Maybe their minds were already wandering, looking ahead to the All-Star break.
“We’ll see that pretty, pretty early. I think there’s human nature. Guys who are leaving have booked flights and hotels. You don’t go into All-Star breaking making your plans after the game. They’ve already done that. So it’s in their mind. It’s human nature,” Jacque Vaughn said. “But we talked about this morning is you have a job to do. And we have a job [vs. Boston], and that is to try to win this basketball game on the road and then we’ll go into All-Star break after the game.”
It didn’t happen. The Nets (21-33) took a beating, trailing by 18 in the first quarter, 37 in the second and a mind-bending 46 to end the third.
But 56 in the fourth looked like a misprint. Or a nightmare.
“[The game] is not perfect. But your intent is what we want to be 100 percent perfect. So if we’re supposed to have a coverage and it’s difficult to do, you have a choice to decide if you’re going to do it or not. And that’s where the physicality fits into,” Vaughn said before the game. “We have a plan against these dudes. It’s not easy. They’re pretty good. Are you going to work at it? And when it becomes tough, what are you going to do?
“And so those are the instances where we’ve relented at times, which is not good.

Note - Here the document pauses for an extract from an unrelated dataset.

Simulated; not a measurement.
{"material": "Ni₃Sb on 3C-SiC(001)", "family": "contacts to silicon carbide", "design": {"semiconductor": "3C-SiC", "face": "(001)", "contact": "Ni3Sb"}, "name": "Ni₃Sb on 3C-SiC(001)", "semiconductor": "3C-SiC", "semiconductor_face": "(001)", "contact": "Ni3Sb", "contact_structure": "relaxed from COD 1537947", "contact_space_group": "Pmmn", "spin": "none, so any magnetic order is left out", "terminating_element": null, "segregated_element": null, "method": "Periodic cells of alternating semiconductor and contact, each with two interfaces and its own orientation of the contact, which takes the strain. The learned potential PET-MAD chose each cell's endings and arrangement. Our DFT code then relaxed all but the semiconductor's middle in r²SCAN (PAW, 480 eV). A barrier joins r²SCAN's Fermi level to the bulk's HSE06 band edges through the electrostatic potential in that middle, with spin–orbit coupling in the valence edge. It and the interface energy are means of the cell's two interfaces. The interface energy is against the bulk semiconductor and the strained contact, whose strain energy is the learned potential's, at the chemical potentials given, which are in the middle of any range that is left free, and against the pure element for any added atoms. That with no reservoir has each cell at the potentials that favour it least, of those that the two crystals allow. A relaxation has settled once its forces are under 0.12 eV/Å and the next step promises under 0.03 eV, or once they are under 0.35 eV/Å and two steps have gained under 0.03 eV.", "check_against_measurements": {"summary": "This method failed its comparison with measurements on such contacts. Against 8 published barriers of cleanly laid or reacted contacts on bare 6H-SiC, it was 0.39 eV off (root mean square), and 0.18 eV too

We talked about [you’re] supposed to sprint back every single time, but Jayson Tatum had two leak out layups. Is that a blown coverage, is that effort, is that I just wasn’t locked-in on that defensive end of the floor? It didn’t matter that much to me this possession, I didn’t get a shot on the other end. So you continuously ask yourself why things happen throughout the course of the game.”
The Nets have dropped 10 of their last 11 meetings against the Celtics, 14 of 15 including the postseason.

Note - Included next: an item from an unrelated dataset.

0.3333, 0.1726], ["N", 0.3333, 0.6667, 0.1726], ["N", 0.3333, 0.1667, 0.1726], ["N", 0.5, 0.5, 0.1726], ["N", 0.6667, 0.8333, 0.1726], ["N", 0.5, 0.0, 0.1726], ["N", 0.6667, 0.3333, 0.1726], ["N", 0.8333, 0.6667, 0.1726], ["N", 0.8333, 0.1667, 0.1726], ["Ga", 0.0, 0.5, 0.2127], ["Ga", 0.1667, 0.8333, 0.2127], ["Ga", 0.0, 0.0, 0.2127], ["Ga", 0.1667, 0.3333, 0.2127], ["Ga", 0.3333, 0.6667, 0.2127], ["Ga", 0.3333, 0.1667, 0.2127], ["Ga", 0.5, 0.5, 0.2127], ["Ga", 0.6667, 0.8333, 0.2127], ["Ga", 0.5, 0.0, 0.2127], ["Ga", 0.6667, 0.3333, 0.2127], ["Ga", 0.8333, 0.6667, 0.2127], ["Ga", 0.8333, 0.1667, 0.2127], ["N", 0.1667, 0.6667, 0.2258], ["N", 0.3333, 1.0, 0.2258], ["N", 0.1667, 0.1667, 0.2258], ["N", 0.3333, 0.5, 0.2258], ["N", 0.5, 0.8333, 0.2258], ["N", 0.5, 0.3333, 0.2258], ["N", 0.6667, 0.6667, 0.2258], ["N", 0.8333, 1.0, 0.2258], ["N", 0.6667, 0.1667, 0.2258], ["N", 0.8333, 0.5, 0.2258], ["N", 0.0, 0.8333, 0.2258], ["N", 1.0, 0.3333, 0.2258], ["H", 0.3333, 1.0, 0.2467], ["H", 0.1667, 0.1667, 0.2467], ["H", 0.3333, 0.5, 0.2467], ["H", 0.5, 0.8333, 0.2467], ["H", 0.6667, 0.6667, 0.2467], ["H", 0.6667, 0.1667, 0.2467], ["H", 0.8333, 0.5, 0.2467], ["H", 0.0, 0.8333, 0.2467], ["H", 1.0, 0.3333, 0.2467], ["Mg", 0.3557, 0.7237, 0.6901], ["N", 0.125, 0.0288, 0.7022], ["Mg", 0.6598, 0.3148, 0.6845], ["Mg", 0.5016, 0.969, 0.7392], ["O", 0.6787, 0.8354, 0.9629], ["Mg", 0.4656, 0.4358, 0.7207], ["Mg", 0.1625, 0.2002, 0.9376], ["N", 0.5386, 0.8619, 0.6721], ["Mg", 0.1359, 0.1989, 0.7368], ["Mg", 0.1066, 0.8864, 0.8357], ["O", 0.4951, 0.6795, 0.9175], ["Mg", 0.324, 0.1441, 0.8911], ["O", 0.1921, 0.3625, 0.7676], ["Mg", 0.014, 0.5577, 0.8769], ["Mg", 0.9354, 0.9005, 0.7278], ["O",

But right now, the playoffs — or even the play-in — is more and more looking like something the Nets won’t have to worry about this season.
The Nets trail Atlanta by 2 ½ for the final Eastern Conference play-in spot heading into the break, and just 28 games on the slate when they come out.

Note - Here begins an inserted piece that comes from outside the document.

"the_guest_in_the_bulk": {"sort": "in an atom's place", "neighbours_A": [["Si", 2.6], ["Si", 2.6], ["Ti", 2.62], ["Ti", 2.62], ["Si", 2.71], ["Si", 2.71], ["Si", 2.74], ["Ti", 2.77], ["Ti", 2.82], ["Ti", 2.82], ["Si", 3.05], ["Si", 3.05], ["Si", 3.19], ["Si", 3.19]], "Voronoi_volume_A3": 14.4, "Bader_charge_e": 1.01}, "with_the_guests": {"repeat's_area_A2": 80.5, "excess_volume_A3_per_A2": 0.56, "disturbed_atoms_per_nm2": 75.8, "thickness_of_their_layer_A": 12.6, "change_in_pairs_within_2.99_A_per_nm2": {"Si–Si": -55.9, "Si–Ti": 1.2, "Ti–Ti": 32.3}, "shortest_distances_A": {"Si–Si": {"here": 2.31, "in_the_bulk": 2.52}, "Si–Ti": {"here": 2.43, "in_the_bulk": 2.55}, "Ti–Ti": {"here": 2.65, "in_the_bulk": 3.19}}, "roomiest_hole's_distance_to_its_atoms_A": {"here": 2.08, "in_the_bulk": 1.74}}, "clean": {"repeat's_area_A2": 80.5, "excess_volume_A3_per_A2": 0.04, "disturbed_atoms_per_nm2": 29.8, "thickness_of_their_layer_A": 3.9, "change_in_pairs_within_2.99_A_per_nm2": {"Si–Si": 1.2, "Si–Ti": -9.9, "Ti–Ti": 3.7}, "shortest_distances_A": {"Si–Si": {"here": 2.42, "in_the_bulk": 2.52}, "Si–Ti": {"here": 2.44, "in_the_bulk": 2.55}, "Ti–Ti": {"here": 2.93, "in_the_bulk": 3.19}}, "roomiest_hole's_distance_to_its_atoms_A": {"here": 2.03, "in_the_bulk": 1.74}}}, "structure": {"repeat_in_the_plane_A": [[8.2465, 0.0, 0.0], [0.0123, 9.7648, 0.0]], "lower_crystal": {"fills_the_heights_below_A": 0.0, "vectors_A": [[-8.2465, 0.0, 0.0], [-0.0123, -9.7648, 0.0], [-2.0619, -4.3021, 1.0387]], "atoms_A": [["Ti", 4.113, 2.21, -2.596], ["Ti", 6.173, -0.23, -2.598], ["Si", 8.894, -3.237, -3.609], ["Si", 7.565, -2.105, -1.584], ["Si", 7.552, -1.406, -4.701], ["Si", 4.793, 0.945, -0.493]]}, "atoms_between_A": [["Si", 3.48, 8.795, 0.449], ["Si", 5.53, 6.353, 0.471], ["Ti", 0.02, 6.363, 0.482], ["Ti", 6.195, 8.815, 0.487], ["Si", 0.685, 8.813, 0.491], ["Si", 2.759, 6.373, 0.501], ["Si", 3.457, 2.096, 1.554], ["Si", 1.409, 4.521, 1.555], ["Ti", 6.171, 2.127, 1.591], ["Ti", 4.134, 4.55, 1.602],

And nothing about this effort — or frankly this season — engenders a lot of confidence that this is the squad to overturn even this modest deficit.
After the Nets had lost Tuesday night at Barclays Center because they couldn’t contain Tatum — who had 30 of his 41 points in the first half, before a late Nets rally fell short — this time they lost because they frankly didn’t show up.
Tatum’s 20 points were barely needed.
The only thing the Nets challenged all evening was the fewest points in a league game this season, Portland’s 77.
The Nets were intent on switching, as is their wont. But even without Jaylen Brown, the Celtics had too many answers.
Guards Cam Thomas and Dennis Schröder — the latter making his first start as a Net — predictably struggled on defense.
Derrick White had 27 points, and backup Peyton Pritchard had a game-high 28 on 11 of 16 shooting, 6 of 9 from deep.
But arguably just as concerning for the Nets were Thomas and Schröder’s offensive woes.
Thomas, who entered the game second on the team averaging 21.5 points, was held to just five on 1-of-9 shooting.
And trade deadline acquisition Schröder, starting at point guard with Ben Simmons still not cleared for back-to-backs, had just four points and one assist.
Trendon Watford led Brooklyn with 15 off the bench, and Mikal Bridges was the only other Net in double figures with 10.
The Nets stumbled right from the start, down 14-4 out of the gate. Brooklyn was just 2 of 9 from the floor, 0-for-3 from behind the arc. It just got worse. The deficit swelled to 26-8 quickly on Tatum’s finger roll with 3:25 in the first.
Kristaps Porzingis had 12 of his 15 in the opening quarter, almost single-handedly outscoring the Nets who trailed 30-15 and shot 26.1 percent.
Boston just kept rolling, and Brooklyn kept capitulating.
White’s pull-up 3-pointer made it 66-29 with a half-minute left in the half.
The deficit swelled to 77-32 in the third when Tatum found Sam Hauser for a 3-pointer. And by the fourth the Celtics’ bench was having its way.